Aug. 27 (Bloomberg) -- Slides in Asian currencies will gather pace as demand cools in the world's biggest economies and investors shift funds out of the region into dollars, according to Morgan Stanley.

All of Asia's 10 most-active currencies excluding the yen have weakened against the U.S. currency in the past month amid concern a deepening global economic slump will hurt exports from the region. Hong Kong's economy shrank in the second quarter for the first time in five years, while Singapore's contracted at the fastest pace of the period, official figures show. Taiwan's export orders grew last month at the slowest pace in that time.

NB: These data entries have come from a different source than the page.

Estimates from a network trained on simulations for possibly hypothetical materials.

Within ML-HSE06, C6H10 (P-1) is found to have an estimated E_gap of 5.38 eV.
NaSbO3/Na0.5Ag0.5TaO3 on KNbO3(001) was studied in an ML model of a dielectric-dependent hybrid + spin-orbit coupling (remark: this method failed a lab check), where its valence-band offset (NaSbO3 minus Na0.5Ag0.5TaO3) equals -0.91 eV.
Within ML-HSE06, the niobium indium antimonide NbInSb (C2/m) is found to have an estimated E_gap of 0.00 eV.
Within ML-r2SCAN, Eu3Li2Sn9 intermetallic (Immm) is found to have a B0 of 41.8 GPa.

1. BaFeCu4SnS8 in P213, #198: ML-r2SCAN+rVV10 rate of change of the band gap with pressure -5 meV/GPa
2. V2SrRhO6 in P-1, #2: ML-r2SCAN meta-GGA rate of change of the band gap with pressure -7 meV/GPa
3. VZn3Cr8Se16 in P21/c: ML-r2SCAN+rVV10 rate of change of the band gap with pressure 1 meV/GPa
4. KBe2AlF8 in R-3m: ML-r2SCAN meta-GGA rate of change of the band gap with pressure 126 meV/GPa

# ML estimates for known or invented materials (not first-principles results)

Formula	Theory	Remark	Estimated E_g (Tauc) [eV]
amorphous Al72Nb25Mo3 oxide	ML-r²SCAN with HSE06's shift	a learned potential made the glass; this method failed a lab check	4.3
amorphous TaGeOx (Ta:Ge = 66:34)	ML-r²SCAN with HSE06's shift	a learned potential made the glass; this method failed a lab check	4.9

``Asian assets, including currencies, will take a major hit in the period ahead as the world downshifts,'' Stephen Jen, the London-based head of currency research at Morgan Stanley, wrote in a note yesterday. ``The most vulnerable markets are in Asia ex-Japan, partly because of how Asian economies behave when OECD countries slow, and partly because investor sentiment is still too bullish and sanguine.''

The Korean won and the Indian rupee may post the biggest declines, he said, noting a ``mental target'' of 47 to 48 for the Indian currency, a slide of about 8 percent from current levels against the dollar. He didn't give a timeframe.

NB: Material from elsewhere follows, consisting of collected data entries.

formula  functional  energy per unit area to separate the interface into unrelaxed slabs [J/m^2]
1L-phosphorene/VSe2  ML-r2SCAN+rVV10  0.32
1L-GaS/Pb(110)  ML-r2SCAN+rVV10  0.28
1L-MoTe2/TaC(100)  ML-r2SCAN+rVV10  0.81
1L-ZrS3/Fe(110)  ML-r2SCAN+rVV10  3.64
1L-SnS2/VTe2  ML-r2SCAN+rVV10  0.26
1L-arsenene/Zn(10-10)  ML-r2SCAN+rVV10  0.41
1L-Bi2Se3/Pd(100)  ML-r2SCAN+rVV10  2.35
1L-WSe2/Sc(0001)  ML-r2SCAN+rVV10  1.82
1L-BiOCl/Nb(110)  ML-r2SCAN+rVV10  1.04
monolayer Sb2Te3 on Ag(100)  ML-r2SCAN+rVV10  0.85
1L-HfSe2/Pt(111)  ML-r2SCAN+rVV10  1.07
1L-α-In2Se3 (octahedral In down)/NiSi2(110)  ML-r2SCAN+rVV10  0.71
1L-InSe/TaN(100)  ML-r2SCAN+rVV10  2.59
1L-GaS/Ag(110)  ML-r2SCAN+rVV10  0.50
1L-ZrNCl/Ir(111)  ML-r2SCAN+rVV10  0.38
1L-PtTe2/NiSi2(111)  ML-r2SCAN+rVV10  0.76
1L-WS2/TiS2  ML-r2SCAN+rVV10  0.28
monolayer α-In2Se3 (tetrahedral In down) on RuO2(110)  ML-r2SCAN+rVV10  0.40
1L-PdS2/Ti3C2Cl2  ML-r2SCAN+rVV10  0.25
1L-BiOCl/graphite  ML-r2SCAN+rVV10  0.25
1L-BiOI/AuAl2(111)  ML-r2SCAN+rVV10  0.34
1L-SnS2/Ti3C2Cl2  ML-r2SCAN+rVV10  0.23
1L-ZrSe3/Td-MoTe2  ML-r2SCAN+rVV10  0.31
monolayer MoS2 on Ti3C2Cl2  ML-r2SCAN+rVV10  0.29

The won has tumbled 7 percent to 1,084.10 per dollar in the past month, the worst performance in the region, while the rupee is 3.4 percent lower at 43.8325, according to data compiled by Bloomberg.

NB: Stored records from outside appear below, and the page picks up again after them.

ML-r2SCAN gives AuV3Mn2 [P4/mmm] an energy of formation of -0.1 eV per atom.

## Ba2Hg(AsO4)2 in C2/m
ML-r²SCAN+U results
bulk modulus: 59 GPa

## Li2ScSi in Pmmn
ML-r²SCAN+rVV10 results
bulk modulus: 51.6 GPa

## dysprosium cobaltate in R-3c
ML-DFT-r2SCAN results
bulk modulus: 225 GPa

## La2SbSi2 in P-4m2
ML-r²SCAN+rVV10 results
bulk modulus: 70 GPa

Machine-learning estimates for known or invented materials (not first-principles results).

Calculations on InTa₃(PO₄)₆ (Pc) with ML-r²SCAN with spin–orbit coupling yield a valence spin splitting coefficient α of 0.072 eV Å.
With ML-r²SCAN+U, we obtain for CaLaTiCrO₆ (P1) an estimated gap slope with log volume of 1.2 eV.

There are more investors who are upbeat on Asia than the reverse, even as recent data shows signs of slowing growth in the region, Jen wrote.

`Bad Sign'

``This is a bad sign as it tells me dollar-Asians have a long way to go particularly from equity investors who have, over the years, accumulated pretty sizable exposures to the Asia-ex- Japan equity markets,'' the note read.

The region's currencies are also likely to weaken as Asian central banks ease monetary policies to favor growth as the global economic slowdown helps check inflation, Jen said. Malaysia's central bank this week kept its benchmark interest rate at 3.5 percent for a 19th straight meeting, after inflation accelerated to a 26-year high of 8.5 percent in July.